27, 1944. In July 1944, he was appointed the CO of

III./JG 4. Eberle led his unit in Operation Bodeplatte,

the attack on Allied airfields on January 1, 1945. He

was court martialled for cowardice but finally was

acquitted of the charge and survived the war with

33 kills. Eberle´s aircraft had been marked with

a double chevron but in accordance with temporary

orders, this marking was painted over and the

commander´s aircraft was marked with a number.

The JG 1 crest was painted on the left side of the

cowling only. The rear part of the fuselage was

partially overpainted with RLM 76 to tone it down.

WNr. 15729, Obstlt. Hermann Graf, Stab./JG11, Jever, Germany, early 1944

This aircraft was manufactured by the Erla factory

as a Bf 109G-5 high-altitude fighter but was

converted to G-6 standard later. What was typical

for the G-5 and retained during the conversion

was the anti-fog capsule in the windscreen. The

camouflage scheme is unusual – the former

camouflage including the Stab marking was

oversprayed with a light grey color, probably

RLM 76.Hermann Graf commanded JG 11 from

November 11, 1943 till March 29, 1944 and despite

the fact that he was officially banned from flying,

he managed to down seven aircraft – amounting

to the final kills of his career. He is credited with

212 victories in total (the majority of which were

with JG 52 and three with JGr. 50). He was awarded

for his successes during the war as well as after.

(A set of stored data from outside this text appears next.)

{"compound": "YSiAsO6", "space_group": "P312", "method": "ML-r²SCAN", "electronic contribution to the dielectric constant": 3.51}
{"compound": "orthorhombic Zn2SnO4(100) [spinel (110)] with a cubic LiF(100) overlayer", "method": "ML-r2SCAN+rVV10 with HSE06 band edges", "valence-band offset (film minus the substrate) [eV]": -3.02}
{"compound": "ZnSnO3", "space_group": "R3c, No. 161", "system": "niobium dopant on a zinc site", "method": "ML-r2SCAN with HSE06 band edges", "remark": "further charges may be stable", "(+/0) level relative to the valence band maximum [eV]": 3.18}
{"compound": "Ag2RbNpO6", "space_group": "C2/m, No. 12", "method": "ML-r²SCAN", "mh* [mₑ]": 2.57}
{"compound": "Nb3W", "space_group": "Pm-3n, No. 223", "system": "single Nb ↔ W site swap, charge: 0", "method": "ML-r²SCAN", "formation energy of a close antisite pair [eV]": -0.06}
{"compound": "monoclinic ScAl3N4(010) [wurtzite (11-20)] with a hexagonal LiNbO2(0001) overlayer", "method": "ML-r2SCAN+rVV10 with HSE06 band edges", "valence-band offset (film minus the substrate) [eV]": 3.30}
{"compound": "SrCaSc3O8", "space_group": "P-1", "method": "ML-r2SCAN+U", "shear modulus G [GPa]": 46.9}
{"compound": "Ga2PI2Br", "space_group": "I-4, No. 82", "method": "ML-PBE0", "predicted E_gap [eV]": 3.18}
{"compound": "amorphous Ti64Hf19Zr17 oxide", "method": "ML-r2SCAN with HSE06's shift", "remark": "a learned potential made the glass; this method failed a lab check", "predicted Eg (Tauc) [eV]": 4.14}
{"compound": "AlNbO4", "space_group": "C2/m, No. 12", "system": "V_O migration, ion charge: -2, path: the easiest", "method": "ML-r2SCAN on a learned potential's paths", "migration barrier Em [eV]": 0.85}
{"compound": "NiAl(110) on C-ended Ti3AlC(111)", "method": "ML-r2SCAN+rVV10", "remark": "this method failed a lab check", "W_sep [J/m^2]": 3.74}
{"compound": "YCrS3", "space_group": "P21/c, No. 14", "method": "ML-HSE", "predicted E_gap [eV]": 1.64}
{"compound": "La2Mg2Bi3Au3", "space_group": "I4/mmm, No. 139", "method": "ML-r2SCAN+rVV10", "predicted E_gap [eV]": 0.00}
{"compound": "orthorhombic CaSc2O4(100) contacted by cubic Au(111), fit 3", "method": "ML-r2SCAN+rVV10 with HSE06 band edges", "remark": "this method failed a lab check", "φBn [eV]": 3.42}
{"compound": "monolayer h-BN on TaC(100)", "method": "ML-r2SCAN+rVV10", "unrelaxed work of adhesion [J/m^2]": 0.42}
{"compound": "EuCd2P2", "space_group": "P-3m1, No. 164", "system": "(0001) face", "method": "ML-r²SCAN", "work function Φ [eV]": 3.26}
{"compound": "Ra3TiZnCdTe7", "space_group": "C2/m", "method": "ML-r²SCAN", "electronic dielectric permittivity εel (r2SCAN meta-GGA)": 8.9}
{"compound": "tetragonal HfO2(101) with a tetragonal AlInP2(001) [zincblende (100)] overlayer", "method": "ML-r2SCAN+rVV10 with HSE06 band edges", "valence-band offset (film minus the substrate) [eV]": 3.27}
{"compound": "GaN covered by amorphous B0.7Hf0.3O1.41N0.16", "method": "ML-r2SCAN with hybrid band edges", "remark": "a learned potential made the glass; this method failed a lab check", "conduction band offset (insulator relative to the semiconductor) [eV]": 3.21}
{"compound": "ZrTiCr8C8", "space_group": "C2/m, No. 12", "method": "ML-r²SCAN", "electrical resistivity at 300 K [μΩ-cm]": 107}
{"compound": "Ba2YMg2Bi4", "space_group": "C2/m, No. 12", "method": "ML-r2SCAN+rVV10", "plasma frequency [eV]": 2.37}
{"compound": "B6WO12", "space_group": "R-3, No. 148", "system": "single B ↔ W site swap, charge: 0", "method": "ML-r²SCAN", "formation energy of a close antisite pair [eV]": 3.13}
{"compound": "Dy3ScIn8Ni8", "space_group": "I4/m, No. 87", "method": "ML-r²SCAN", "shear modulus G [GPa]": 43.6}
{"compound": "NbCO4", "space_group": "I41/amd", "method": "ML-HSE", "electronic contribution to the dielectric constant": 4.59}
{"compound": "glassy Sn9P18Te48S25", "method": "ML-r2SCAN with HSE06's shift", "remark": "a learned potential made the glass; this method failed a lab check", "predicted Eg (Tauc) [eV]": 0.65}
{"compound": "Nb3S4", "space_group": "P63/m, No. 176", "system": "neutral sulfur vacancy, in the sulfur-rich limit", "method": "ML-r²SCAN", "energy of formation [eV]": 3.58}
{"compound": "cubic Si(110) with an orthorhombic BiGaO3(010) overlayer, fit 2", "method": "ML-r2SCAN+rVV10 with HSE06 band edges", "valence-band offset (film minus the substrate) [eV]": -1.27}
{"compound": "NbAg2Zn3", "space_group": "P4/mmm, No. 123", "method": "ML-HSE", "predicted E_gap [eV]": 0.00}
{"compound": "glassy 65.8SiO2–18.4B2O3–8.2Al2O3–7.6TiO2 (mol%)", "method": "ML-r2SCAN+rVV10", "remark": "a learned potential made the glass", "energy of formation [eV/atom]": -2.88}
{"compound": "NaLiZnS2", "space_group": "P3m1, No. 156", "system": "neutral zinc vacancy, in the zinc-rich limit", "method": "ML-r2SCAN+rVV10", "energy of formation [eV]": 3.41}
{"compound": "glassy 58.2ZrO2–12.1Al2O3–20.6HfO2–9.1La2O3 (mol%)", "method": "ML-r2SCAN with HSE06's shift", "remark": "a learned potential made the glass; this method failed a lab check", "predicted Eg (Tauc) [eV]": 5.32}
{"compound": "orthorhombic Al4CO4(010) on tetragonal ZrSiO4(100)", "method": "ML-r2SCAN+rVV10", "remark": "this method failed a lab check", "W_sep [J/m^2]": 1.43}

He received Diamonds to his Ritterkreuz with

Oak Leaves and Swords, the fifth recipient of this

honor, on September 29, 1942. Graf participated in

propaganda campaigns, and he was a member of

the Luftwaffe soccer team. At the end of the war,

Graf led JG 52 and retreated from East Prussia via

Silesia to Bohemia and surrendered to US forces at

Písek on May 8, 1945. He was promptly handed over

to the Russians and spent more than four years in

Russian captivity.

WNr. 411960, Hptm. Franz Dörr, CO of III./JG 5, Gossen, Norway, May 1945

Franz Dörr downed his first victim, a British

Wellington bomber, on September 29, 1941 as

a member of 1.(Erg.)/JG 3. This unit was

redesignated 7./JG 5 on January 1, 1942. In early

May 1944, Dörr took command of III. Gruppe of

JG 5 and led this unit till the end of war. Dörr

June 2023

was awarded the Ritterkreuz on August 19, 1944.

He managed to down 122 enemy aircraft – his

score is marked on the rudder of his personal

Bf 109G-6, WNr. 411960. This aircraft was

manufactured at the Erla factory and sports all

its typical characteristics such as the small bulge

on the right side of the cowling and different

gun troughs. The exact color of the spinner is

inconclusive from photographic evidence but can

be black with a white spiral. The small disc on the

rear fuselage identified III. Gruppe aircraft.